DIYARBAKIR, Turkey, May 7 (Reuters) Turkish Prime Minister Tayyip Erdogan today made a rare visit to the mainly Kurdish southeast, where guerrilla violence has escalated, and said Ankara was committed to solving the region's problems.

His visit coincides with an upsurge in violence blamed on the outlawed Kurdistan Workers Party (PKK) and troop reinforcements being sent to the region to deal with an expected increase in incursions from neighbouring Iraq, where Ankara says thousands of militants are based.

The latest attack in the poor and mountainous mainly Kurdish southeast was the bombing of a school bus carrying soldiers' children, which injured 17 last week.

''We are trying to bring about long-delayed justice as soon as possible. We want to eradicate imbalances between regions,'' he told a party conference, where he also condemned children being targeted by violence.
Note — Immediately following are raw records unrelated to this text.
Simulation summary

SrAg₄Zn (space group P6̄m2) by MACE-MPA-0 (machine-learned potential) => compression modulus 52 GPa
Ba₂Y₂O₅ (space group C2/m) by r²SCAN => compression modulus 108 GPa
Sc₂ZnAl₂ (space group P4/mbm) by PET-OMat-S (machine-learned potential) => compression modulus 77 GPa
RuCo4Al5 (space group P4/mmm) by PET-OMat-S (machine-learned potential) => compression modulus 178 GPa
zinc selenide (space group P4/nmm) by r2SCAN+rVV10 => compression modulus 27 GPa [expt.: ZnSe (F-43m): bulk modulus = 64.9 GPa (polycrystal, ultrasonic pulse-echo overlap)]
silver tetrabromomercurate (space group I4̄) by PET-OMat-S (machine-learned potential) => compression modulus 10 GPa
HfTiC₂ (space group R3m) by MACE-MPA-0 (machine-learned potential) => compression modulus 250 GPa
IrCo₅ (space group Cm) by PBEsol => compression modulus 254 GPa
Sc₃Ir₂Cu (space group Cmmm) by PBEsol => compression modulus 149 GPa
Zr₄TiN₅ (space group I4/m) by PBEsol => compression modulus 270 GPa
MnNiCo₆B₄ (space group Amm2) by MACE-MPA-0 (machine-learned potential) => compression modulus 206 GPa
BaSrMgPd (space group R3m) by PBEsol => compression modulus 19 GPa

DFT results

La3Tl4Sn2 (C2/m) was studied in SCAN+rVV10 (remark: doubtful: it includes the strain energy of another functional's geometry), where its ΔE_f equals -0.69 eV atom⁻¹. Within MACE-MPA-0 (machine-learned potential), Fe2Au6Ni (C2/m, #12) is found to have a ΔE_f of 0.11 eV atom⁻¹. Ga2In3N5 (C2/m) was studied in SevenNet-l3i5 (machine-learned potential), where its ΔE_f equals 0.21 eV atom⁻¹. Within vdW-DF2, TlPtPO6 (P312) (remark: doubtful: it includes the strain energy of another functional's geometry) is found to have a ΔE_f of -1.03 eV atom⁻¹. ZrFe2Ge (Fm-3m, #225) was studied in HSE06, where its ΔE_f equals 0.06 eV atom⁻¹. perovskite-type Mn4C (Pm-3m) was studied in PBEsol (remark: doubtful), where its ΔE_f equals -0.05 eV atom⁻¹. Zn3InFeO6 (R3m) was studied in LDA (remark: doubtful: it includes the strain energy of another functional's geometry), where its ΔE_f equals -1.71 eV atom⁻¹. La3Al15Si5O37 (Cc, #9) was studied in LDA (remark: doubtful: it includes the strain energy of another functional's geometry), where its ΔE_f equals -3.33 eV atom⁻¹. Ti4RuRh (P4/mmm, #123) was studied in HSE06 (remark: doubtful: it includes the strain energy of another functional's geometry), where its ΔE_f equals -0.71 eV atom⁻¹. Within rev-vdW-DF2, TeAsCl (C2/m, #12) is found to have a ΔE_f of -0.37 eV atom⁻¹. MoW2Ge (Ama2) was studied in LDA (remark: doubtful: it includes the strain energy of another functional's geometry), where its ΔE_f equals 0.01 eV atom⁻¹. Within PBEsol, AuIn8 (I4/mmm, #139) is found to have a ΔE_f of -0.02 eV atom⁻¹. Ti4CoCu8Al3 (P4/mmm, #123) was studied in PBEsol, where its ΔE_f equals -0.13 eV atom⁻¹. Nb4CrMn3 (P4/mmm, #123) was studied in rMS-RPBEl (remark: doubtful: it includes the strain energy of another functional's geometry), where its ΔE_f equals -0.09 eV atom⁻¹. Within PBEsol, Cd6SnSSe6 (R3m) is found to have a ΔE_f of -0.49 eV atom⁻¹. Pt3Fe4 (R3, #146) was studied in PET-OMat-S (machine-learned potential), where its ΔE_f equals -0.14 eV atom⁻¹.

''We are hurrying with all our strength to make up for the errors of the past,'' he said. ''If we don't win together, we will be condemned to lose together,'' Erdogan, who released two white doves into the crowd, said.

Dozens of soldiers and suspected members of the PKK, which launched a campaign for a Kurdish homeland in 1984, have been killed in clashes in recent months, while the worst riots in more than a decade spread through the region about a month ago.

Prime ministerial visits to the southeast are rare and Erdogan's last visit in August marked a change in the government's attitude, as he said that democratic reforms were the answer to the region's problems.

The government has eased cultural and linguistic restrictions on the Kurds as part of its efforts to join the European Union, but Brussels has demanded more measures to combat poverty in the region.

Turkey's Kurds, who until the 1990s were banned from using their own language in public, live mostly in a region where unemployment is high and investment has been traditionally low, causing many to emigrate to the richer west of the country.

Today's visit also comes amid controversy over a new bill, which aims to toughen Turkey's anti-terrorism legislation and is due to be discussed again in a parliamentary commission this week.